Literature suggests that measures of slack such as unemployment, output, labour share, and inflation have been separated in recent years, particularly after the global crisis. Some claimed that the Phillips curve had vanished. Because of the unobservable nature of the natural rates, estimation of the output and unemployment gaps might not offer precise outcomes. The inflation model permits a fraction of firms that use a backwards-looking rule to set prices, as Gali and Gertler (2000) did. The essential contrast between their paper and mine is that they utilized marginal cost estimates as the applicable determinant of inflation, and I utilized the estimated output gap. Gali and Gertler supposed real marginal costs are a significant determinant of inflation.
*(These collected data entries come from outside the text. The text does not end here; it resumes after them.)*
Machine-learning estimates for real and hypothetical materials (not calculations)

At the ML-HSE06 level, Li4Ir3Ru3Cl6F16 (space group P63/mmc, hexagonal) shows an estimated bandgap of 1.4 eV.
According to an ML model of the study of adsorption in HSE06 (starting from r2SCAN's structures), NaSc6Hf2N9(12-32) surface (space group R3m, rhombohedral) has a CO adsorption energy (HSE06) of -1.5 eV.
According to ML-r²SCAN, Hf6Mo (space group C2/m, monoclinic) has a shear modulus of 56 GPa.
At the ML-r²SCAN level, KRbBiF6 (space group P-31c, trigonal) shows a me* of 2.1 m₀.
According to ML-r2SCAN+rVV10, (HfO2)0.43(BaO)0.38(ZrO2)0.12(GeO2)0.07 glass (remark: a learned potential made the glass) has a density (d) of 6.7 g cm⁻³.
According to ML-r²SCAN, Ba3Ni4Al2(100) surface (space group C2/m, monoclinic) has a workfunction of 2.1 eV.
At the ML-r2SCAN and r2SCAN+rVV10 level, CsSCN (space group Pnma) shows an ε_inf of 2.7.
According to ML-r2SCAN+rVV10, RbK2CdBr5 (space group I4/mcm, tetragonal) has a hole mass of 2.8 m₀.
According to ML-HSE06 with spin–orbit coupling, the Al0.9375Ga0.0625Sb/GaAs0.5625Sb0.4375 heterojunction on GaAs0.125Sb0.875(001) (remark: this method failed a lab check) has a band offset VBM(first layer) − VBM(second layer) of -0.2 eV.
At the ML-HSE06 with spin–orbit coupling level, the GaSb/InAs0.3125P0.6875 heterojunction on GaSb(110) (remark: this method failed a lab check) shows a band offset CBM(second layer) − CBM(first layer) of -0.8 eV.
According to ML-r2SCAN+rVV10 with HSE06 band edges, R-3m NaYS2(0001) on Fddd SrN6(001) has a band offset VBM(film) − VBM(substrate) of 2.7 eV.
According to ML-RPBE, the (101) surface of CaRhAs (space group Pnma) has a chlorine adsorption energy calculated with the RPBE functional of -2.1 eV.
According to ML-r²SCAN, W and O on each other's sites in Ba4Mo3WO12 (space group Pccm, orthorhombic) (charge: 0) has an energy cost of swapping two nearby atoms of 9.3 eV.
According to ML-r²SCAN, La2Rh2Zn3 (space group C2/m) has an estimated bandgap of 0.0 eV.
According to ML-r2SCAN+rVV10, C10H12CuN8Si2 (space group P21/c) has a hole mass of 17 m₀.
At the ML-r²SCAN level, RaBiO3 (space group C2/m, monoclinic) shows a me* of 0.24 m₀.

They also believed the output gap was negative and inconsequential. I have indicated that a precise output gap estimate is significant and positive. CBO output gap is also used to inspect for robustness. However, it was also insignificant, as the literature suggests. Therefore, the model used the estimated output gap instead of marginal cost. I calculated the output gap with a new methodology and could replicate their results with the new measure. I extended their study to 2019Q4; It is showed that their measure for inflation slack which was marginal cost becomes insignificant; however, my measure of the output gap is still significant. Therefore, it was inferred that the New Keynesian Phillips curve reasonably still explains inflation dynamics. I also concluded that the hybrid new Keynesian Phillips curve might explain the inflation dynamics.